Number-of-trailing-zeros-of-N!

Description

Write a program that will calculate the number of trailing zeros in a factorial of a given number.

N! = 1 * 2 * 3 * ... * N

Be careful 1000! has 2568 digits…

For more info, see: http://mathworld.wolfram.com/Factorial.html

Examples

zeros(6) = 1
# 6! = 1 * 2 * 3 * 4 * 5 * 6 = 720 --> 1 trailing zero

zeros(12) = 2
# 12! = 479001600 --> 2 trailing zeros

Hint: You’re not meant to calculate the factorial.
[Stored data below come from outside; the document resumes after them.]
Computed values

With HSE06 hybrid DFT, we obtain for V5Ni [P-1, #2] a theoretical band gap of 0.00 eV.
Calculations on PtN2O2 [R-3m, #166] with rev-vdW-DF2 yield a hole eff. mass (directional harmonic avg.) of 3.588 m₀, a Hill-averaged shear modulus GH of 26.73 GPa, a VRH-averaged elastic modulus E of 66.95 GPa, an elastic stiffness coefficient c11 of 197.4 GPa and an elastic stiffness coefficient c12 of 50.99 GPa.
With PET-OMat-S (machine-learned potential), we obtain for MnPd5 [P-62m, #189] (+6.75% shear strain between [1-100] and [11-20]) (remark: not the ground state) a strain energy of 9.029 meV/atom and a shear stress of 2.661 GPa.
With DFT (PBEsol), we obtain for Fe6Co4NiPt [C2/m] a speed of sound (longitudinal, polycrystalline) of 5.205 km s⁻¹, a transverse acoustic velocity vT in polycrystalline form of 2.264 km s⁻¹ and a ΘD (elastic) of 337.4 K.
Calculations on LiNb3O8 [Cm] with r2SCAN meta-GGA yield a softest optical mode frequency at q = 0 (negative if unstable) of 72.40 cm⁻¹, an orientationally averaged electronic relative permittivity εr,∞ of 4.518 and a n_avg (long-wavelength limit, mean over directions) of 2.126.
Calculations on FrAlO2 [Fd-3m] with DFT (PBEsol) (remark: doubtful) yield a hole eff. mass (directional harmonic avg.) of 1.635 m₀.
With HISS, we obtain for HfNiSi [P4/nmm, #129] a softest optical mode frequency at q = 0 (negative if unstable) of 113.8 cm⁻¹.
Calculations on K4TlF5 [I4] with HSE06 hybrid DFT yield a theoretical band gap of 5.63 eV.
With HSE06 hybrid DFT, we obtain for HfTi2N2 [Immm, #71] (at 10 GPa) an average volume per atom of 11.7 Å3/atom.
Calculations on LuLiO2 [P63/mmc] with r2SCAN meta-GGA yield a theoretical minimum direct energy gap of 3.263 eV.
With PBEsol+DMFT, we obtain for MgTi3N [Pm-3m] a largest long-lived d-shell local moment in the paramagnetic state of 0.170 μB, a maximum instantaneous local moment of a d shell of 1.654 μB and a quasiparticle mass renormalisation of 1.272.
Calculations on TiRuCuSn [I-4m2] with DFT (PBEsol) yield a theoretical band gap of 0.00 eV.
With HSE06 hybrid DFT, we obtain for NaZr2BiTe2 [R-3m, #166] (remark: without LO-TO splitting) a highest optical phonon frequency at Γ of 198 cm⁻¹.
Calculations on TaNbV2C2 [P3m1] with MACE-MPA-0 (machine-learned potential) yield a K0 of 238 GPa.
With r²SCAN+rVV10, we obtain for YSc2Ga3N6 [P-3m1, #164] a theoretical minimum direct energy gap of 1.218 eV.
With DFT (PBEsol), we obtain for Zr6Ga2Al [P-62m, #189] a DOS within ~0.2 eV of EF of 1.211 states/eV per atom, a Hill-averaged shear modulus GH of 38.72 GPa, a VRH-averaged elastic modulus E of 104.0 GPa, an elastic stiffness coefficient c11 of 168.8 GPa, an elastic stiffness coefficient c12 of 76.95 GPa and an elastic stiffness coefficient c13 of 90.71 GPa.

Find another way to find the number of zeros.

Solutions

R

## Number of trailing zeros of N!

library(tidyverse)


#' @title 计算 n! 末尾 0 的个数
#' @description 即计算 n! 的因子中共有多少个5
#' 因为 2 的个数必然大于 5，所以有多少个 5 就有多少个10
#' 先计算 1:n 中有多少个数可以被 5 整除
#' 再计算有多少个可以被 25、125 整除，依此类推
zeros <- function(n) {
    if (n == 0) {
        return(0)
    }

    # 循环写法
    count <- 0
    div <- 5
    while (n%/%div > 0) {
        count <- count + n%/%div
        div <- div * 5
    }
    count

    # 递归写法
    n%/%5 + zeros(n%/%5)

    # 向量化写法
    exponential <- floor(log(n, 5))  # 1:n中包含的5的最大指数
    divs <- 5^(1:exponential)
    sum(n%/%divs)
}


library(testthat)
expect_equal(zeros(0), 0)
expect_equal(zeros(6), 1)
expect_equal(zeros(30), 7)
expect_equal(zeros(1000), 249)